PIATA was successful in catalyzing key policy reforms, mobilizing public- and private-sector investment, and reaching farmers with extension and seeds. Its support for national governments enacting and implementing policy reforms helped incentivize private-sector engagement in the production and delivery of improved seeds in several African countries. In addition, PIATA-championed agricultural investment projects and strategic partnerships successfully used government, donor, and private investment to provide services to smallholder farmers, particularly in Ghana, Tanzania, and Kenya. PIATA also increased the supply of certified maize seeds through direct support to seed companies and enhanced linkages between input supply actors, particularly in Rwanda, Ethiopia, Ghana, and Nigeria, while expanding farmers’ access to extension services across several countries through its village-based advisor model.

PIATA’s impact on farmer productivity, sales, and food security was mixed. Of the six countries for which suitable data were available, we found evidence suggesting that PIATA improved maize yields in Ethiopia, Nigeria, and Ghana. However, we found that PIATA’s efforts in Tanzania, Burkina Faso, and Kenya had no discernible impact on maize yields. In addition, farmers’ maize sales increased in only one of the three countries for which data were available, and we found no positive effects on food security. These mixed results likely reflect remaining farmer constraints in access to affordable inputs and output markets, as well as low per-farmer investment levels. In addition, the effects of PIATA’s successes on key policy reforms and investment mobilization during this five-year strategy would not yet have impacted farmers.

Next steps: Prioritizing impact and learning

Our evaluation offered several insights that can help strengthen AGRA’s efforts to improve farmers’ productivity and income in its next phase of the PIATA strategy. PIATA’s mixed results on farmer yields and sales suggest that the next phase of the PIATA strategy needs to focus more on understanding and addressing farmers’ binding constraints, such as input financing and access to output markets. To have a lasting impact, it should scale up interventions that incentivize market system actors to offer these services and exit out of interventions that can be sustained only with external funding. The success of its policy-focused work will be more sustainable with a more intentional approach to enhancing longer-term public capacity in policy development, even if initially focused on countries with strong political will for policy reforms. We hope that AGRA finds the insights covered in our report valuable when working with the PIATA partnership to design its next five-year strategy and increase its impact.

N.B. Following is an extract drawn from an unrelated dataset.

["O", 0.1401, 0.8117, 0.9607], ["Dy", 0.5784, 0.1824, 0.8164], ["O", 0.4954, 0.4983, 0.9587], ["O", 0.5724, 0.2784, 0.8545], ["O", 0.1746, 0.3255, 0.9599], ["Dy", 0.0974, 0.9364, 0.6431], ["Y", 0.6551, 0.7077, 0.9329], ["O", 0.1367, 0.1417, 0.9073], ["O", 0.7562, 0.2305, 0.7875], ["O", 0.8481, 0.2026, 0.6131], ["O", 0.8218, 0.0122, 0.7868], ["O", 0.8453, 0.5154, 0.7394], ["O", 0.8923, 0.7075, 0.6175], ["O", 0.5778, 0.7685, 0.8484], ["Dy", 0.9259, 0.4116, 0.7634], ["O", 0.9643, 0.4812, 0.9632], ["O", 0.2634, 0.2793, 0.7569], ["O", 0.3293, 0.6599, 0.6213], ["O", 0.0779, 0.4031, 0.7348], ["O", 0.1169, 0.2692, 0.6573], ["O", 0.4161, 0.3927, 0.6878], ["O", 0.4443, 0.2342, 0.9101], ["O", 0.1129, 0.7667, 0.7295], ["O", 0.6334, 0.2904, 0.6212], ["Dy", 0.274, 0.906, 0.7], ["O", 0.9677, 0.3642, 0.843], ["O", 0.0602, 0.1166, 0.7129], ["Dy", 0.3473, 0.3556, 0.9273], ["O", 0.8096, 0.6835, 0.9607], ["O", 0.9915, 0.4951, 0.616], ["Dy", 0.4484, 0.0798, 0.8796], ["O", 0.8254, 0.0943, 0.731], ["O", 0.9052, 0.9056, 0.663], ["O", 0.6205, 0.0722, 0.9066], ["O", 0.521, 0.0675, 0.963], ["O", 0.0801, 0.5885, 0.9068], ["O", 0.2283, 0.9769, 0.863], ["Dy", 0.8972, 0.0751, 0.638], ["Y", 0.8288, 0.3377, 0.6427], ["Y", 0.0076, 0.2901, 0.6948], ["O", 0.6318, 0.8401, 0.9619], ["O", 0.401, 0.1975, 0.8013], ["Y", 0.5131, 0.8178, 0.6446], ["O", 0.3656, 0.0789, 0.7306], ["O", 0.0982, 0.7745, 0.6714], ["O", 0.0314, 0.825, 0.9044], ["O", 0.8165, 0.9076, 0.9096], ["O", 0.2503, 0.4537, 0.9045], ["O", 0.081, 0.3165, 0.792], ["Dy", 0.1402, 0.5244, 0.8189], ["O", 0.5207, 0.9808, 0.616], ["O", 0.9466, 0.2792, 0.9168], ["Dy", 0.141, 0.4914, 0.9389], ["O", 0.2619, 0.4235, 0.8456], ["Y", 0.303, 0.0296, 0.7725], ["Dy", 0.9492, 0.0937, 0.9359], ["O", 0.6993, 0.8566, 0.6191], ["Dy", 0.044, 0.0012, 0.8725], ["Dy", 0.834, 0.93, 0.7028], ["Y", 0.4118, 0.6009, 0.874], ["Dy", 0.1432, 0.653, 0.6412], ["Dy", 0.2858, 0.4961, 0.756], ["O", 0.4724, 0.9757, 0.7873], ["O", 0.556, 0.0165, 0.8455], ["Dy", 0.0583, 0.321, 0.8783], ["O", 0.3356, 0.6169, 0.7942], ["O", 0.743, 0.5581, 0.6762], ["Dy", 0.1727, 0.7669, 0.8803], ["O", 0.468, 0.6212, 0.7344], ["O", 0.769, 0.44, 0.9199], ["Y", 0.9319, 0.6121, 0.6988], ["O", 0.5341, 0.5318, 0.8996], ["O", 0.0335, 0.0379, 0.6128], ["O", 0.2048, 0.8525, 0.6177], ["O", 0.419, 0.9105, 0.6693], ["Dy", 0.9115, 0.1626, 0.8212], ["O", 0.0875, 0.1181, 0.8304], ["O", 0.8221, 0.7577, 0.7253], ["Dy", 0.5961, 0.5905, 0.707], ["Dy", 0.6776, 0.0376, 0.7639], ["Y", 0.4559, 0.8128, 0.8203], ["Dy", 0.9481, 0.6369, 0.9354], ["Dy", 0.024, 0.1254, 0.7588], ["O", 0.0258, 0.5945, 0.7886], ["Dy", 0.7247, 0.6798, 0.643], ["O", 0.5087, 0.5156, 0.6215], ["O", 0.0579, 0.0198, 0.9629], ["O", 0.5152, 0.7697, 0.9062], ["Y", 0.2614, 0.2843, 0.8131], ["O", 0.8287, 0.1505, 0.9643], ["O", 0.82, 0.1635, 0.6702], ["Dy", 0.4655, 0.8751, 0.9384], ["O", 0.3222, 0.9049, 0.9103], ["O", 0.624, 0.755, 0.6774], ["O", 0.2759, 0.6989, 0.8486], ["O", 0.2805, 0.0796, 0.673], ["Dy", 0.4467, 0.089, 0.64], ["O", 0.3163, 0.6734, 0.9609], ["O", 0.9936, 0.4763, 0.6745], ["Dy", 0.962, 0.7336, 0.7593], ["O", 0.3255, 0.1708, 0.6187], ["O", 0.8974, 0.095, 0.8651], ["Y", 0.6804, 0.9454, 0.8795]]}, "structure_after_r2scan": {"lattice_angstrom": [[9.567, 5.524, 0.0], [-9.567, 5.524, 0.0], [0.0, 0.0, 48.426]], "sites_fractional": [["Ga", 0.9963, 0.4993, 0.5797], ["Ga", 0.1757, 0.8381, 0.5802], ["Ga", 0.0025, 0.0036, 0.5783], ["Ga", 0.1676, 0.3327, 0.572], ["Ga", 0.3296, 0.6618, 0.5809], ["Ga", 0.3355, 0.1659, 0.579], ["Ga", 0.5075, 0.5021, 0.5818], ["Ga", 0.6677, 0.8282, 0.5793], ["Ga", 0.5108, 0.993, 0.5801], ["Ga", 0.6583, 0.3223, 0.5828], ["Ga", 0.848, 0.6738, 0.5802], ["Ga", 0.8356, 0.1727, 0.5767], ["N", 0.1666, 0.6664, 0.5668], ["N", 0.3445, 0.0022, 0.5668], ["N", 0.1706, 0.1679, 0.5648], ["N", 0.3379, 0.4996, 0.5671], ["N", 0.4987, 0.823, 0.566], ["N", 0.5009, 0.3345, 0.5671], ["N", 0.6735, 0.6653, 0.5668], ["N", 0.8323, 0.0001, 0.5659], ["N", 0.6654, 0.1647, 0.5654], ["N", 0.8269, 0.4948, 0.5674], ["N", 0.0114, 0.8413, 0.5655], ["N", 0.005, 0.3391, 0.5645], ["Ga", 0.1667, 0.6669, 0.5264], ["Ga", 0.3351, 1.0, 0.5264], ["Ga", 0.1674, 0.1651, 0.5246], ["Ga", 0.3366, 0.5025, 0.5257], ["Ga", 0.4999, 0.8324, 0.526], ["Ga", 0.5011, 0.334, 0.5267], ["Ga", 0.6681, 0.6663, 0.5265], ["Ga", 0.8327, 0.9993, 0.5258], ["Ga", 0.6652, 0.1668, 0.5258], ["Ga", 0.8311, 0.4987, 0.5269], ["Ga", 0.0015, 0.8337, 0.5257], ["Ga", 0.9993, 0.3345, 0.5245], ["N", 0.0, 0.5, 0.5125], ["N", 0.1667, 0.8333, 0.5125], ["N", 0.0, 0.0, 0.5125], ["N", 0.1667, 0.3333, 0.5125], ["N", 0.3333, 0.6667, 0.5125], ["N", 0.3333, 0.1667, 0.5125], ["N", 0.5, 0.5, 0.5125], ["N", 0.6667, 0.8333, 0.5125], ["N", 0.5, 0.0, 0.5125], ["N", 0.6667, 0.3333, 0.5125], ["N", 0.8333, 0.6667, 0.5125], ["N", 0.8333, 0.1667, 0.5125], ["Ga", 0.0, 0.5, 0.4721], ["Ga", 0.1667, 0.8333, 0.4721], ["Ga", 0.0, 0.0, 0.4721], ["Ga", 0.1667, 0.3333, 0.4721], ["Ga", 0.3333, 0.6667, 0.4721], ["Ga", 0.3333, 0.1667, 0.4721], ["Ga", 0.5, 0.5, 0.4721], ["Ga", 0.6667, 0.8333, 0.4721], ["Ga", 0.5, 0.0, 0.4721], ["Ga", 0.6667, 0.3333, 0.4721], ["Ga", 0.8333, 0.6667, 0.4721], ["Ga", 0.8333, 0.1667, 0.4721], ["N", 0.1667, 0.6667, 0.4589], ["N", 0.3333, 1.0, 0.4589], ["N", 0.1667, 0.1667, 0.4589], ["N", 0.3333, 0.5, 0.4589], ["N", 0.5, 0.8333, 0.4589], ["N", 0.5, 0.3333, 0.4589], ["N", 0.6667, 0.6667, 0.4589], ["N", 0.8333, 1.0, 0.4589], ["N", 0.6667, 0.1667, 0.4589], ["N", 0.8333, 0.5, 0.4589], ["N", 0.0, 0.8333, 0.4589], ["N", 1.0, 0.3333, 0.4589], ["Ga", 0.1667, 0.6667, 0.4185], ["Ga", 0.3333, 1.0, 0.4185], ["Ga", 0.1667, 0.1667, 0.4185], ["Ga", 0.3333, 0.5, 0.4185], ["Ga", 0.5, 0.8333, 0.4185], ["Ga", 0.5, 0.3333, 0.4185], ["Ga", 0.6667, 0.6667, 0.4185], ["Ga", 0.8333, 1.0, 0.4185], ["Ga", 0.6667, 0.1667, 0.4185], ["Ga", 0.8333, 0.5, 0.4185], ["Ga", 0.0, 0.8333, 0.4185], ["Ga", 1.0, 0.3333, 0.4185], ["N", 0.0, 0.5, 0.4053], ["N", 0.1667, 0.8333, 0.4053], ["N", 0.0, 0.0, 0.4053], ["N", 0.1667, 0.3333, 0.4053], ["N", 0.3333, 0.6667, 0.4053], ["N", 0.3333, 0.1667, 0.4053], ["N", 0.5, 0.5, 0.4053], ["N", 0.6667, 0.8333, 0.4053], ["N", 0.5, 0.0, 0.4053], ["N", 0.6667, 0.3333, 0.4053], ["N", 0.8333, 0.6667, 0.4053], ["N", 0.8333, 0.1667, 0.4053], ["Ga", 0.0, 0.5, 0.3649], ["Ga", 0.1667, 0.8333, 0.3649], ["Ga", 0.0, 0.0, 0.3649], ["Ga", 0.1667, 0.3333, 0.3649], ["Ga", 0.3333, 0.6667, 0.3649], ["Ga", 0.3333, 0.1667, 0.3649], ["Ga", 0.5, 0.5, 0.3649], ["Ga", 0.6667, 0.8333, 0.3649], ["Ga", 0.5, 0.0, 0.3649], ["Ga", 0.6667, 0.3333, 0.3649], ["Ga", 0.8333, 0.6667, 0.3649], ["Ga", 0.8333, 0.1667, 0.3649], ["N", 0.1667, 0.6667, 0.3516], ["N", 0.3333, 1.0, 0.3516], ["N", 0.1667, 0.1667, 0.3516], ["N", 0.3333, 0.5, 0.3516], ["N", 0.5, 0.8333, 0.3516], ["N", 0.5, 0.3333, 0.3516], ["N", 0.6667, 0.6667, 0.3516], ["N", 0.8333, 1.0, 0.3516], ["N", 0.6667, 0.1667, 0.3516], ["N", 0.8333, 0.5, 0.3516], ["N", 0.0, 0.8333, 0.3516], ["N", 1.0, 0.3333, 0.3516], ["H", 0.3333, 1.0, 0.3306], ["H", 0.1667, 0.1667, 0.3306], ["H", 0.3333, 0.5, 0.3306], ["H", 0.5, 0.8333, 0.3306], ["H", 0.6667, 0.6667, 0.3306], ["H", 0.6667, 0.1667, 0.3306], ["H", 0.8333, 0.5, 0.3306], ["H", 0.0, 0.8333, 0.3306], ["H", 1.0,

In addition to highlighting areas where PIATA’s approach worked well, and areas that need improvement, our evaluation highlighted critical gaps in PIATA’s internal monitoring and evaluation (M&E) processes. Taking steps to become a more learning-focused organization with less burdensome grantee reporting and more rigorous, targeted farmer surveys will be a necessary component of the next strategy. The next phase of PIATA should consider convening its leadership, technical, and M&E staff to set a focused learning agenda that informs data needs to more rigorously measure PIATA’s farmer impact. A learning-focused M&E system would enable PIATA to better track its progress, drive adaptation based on evidence, and ultimately, increase its impact.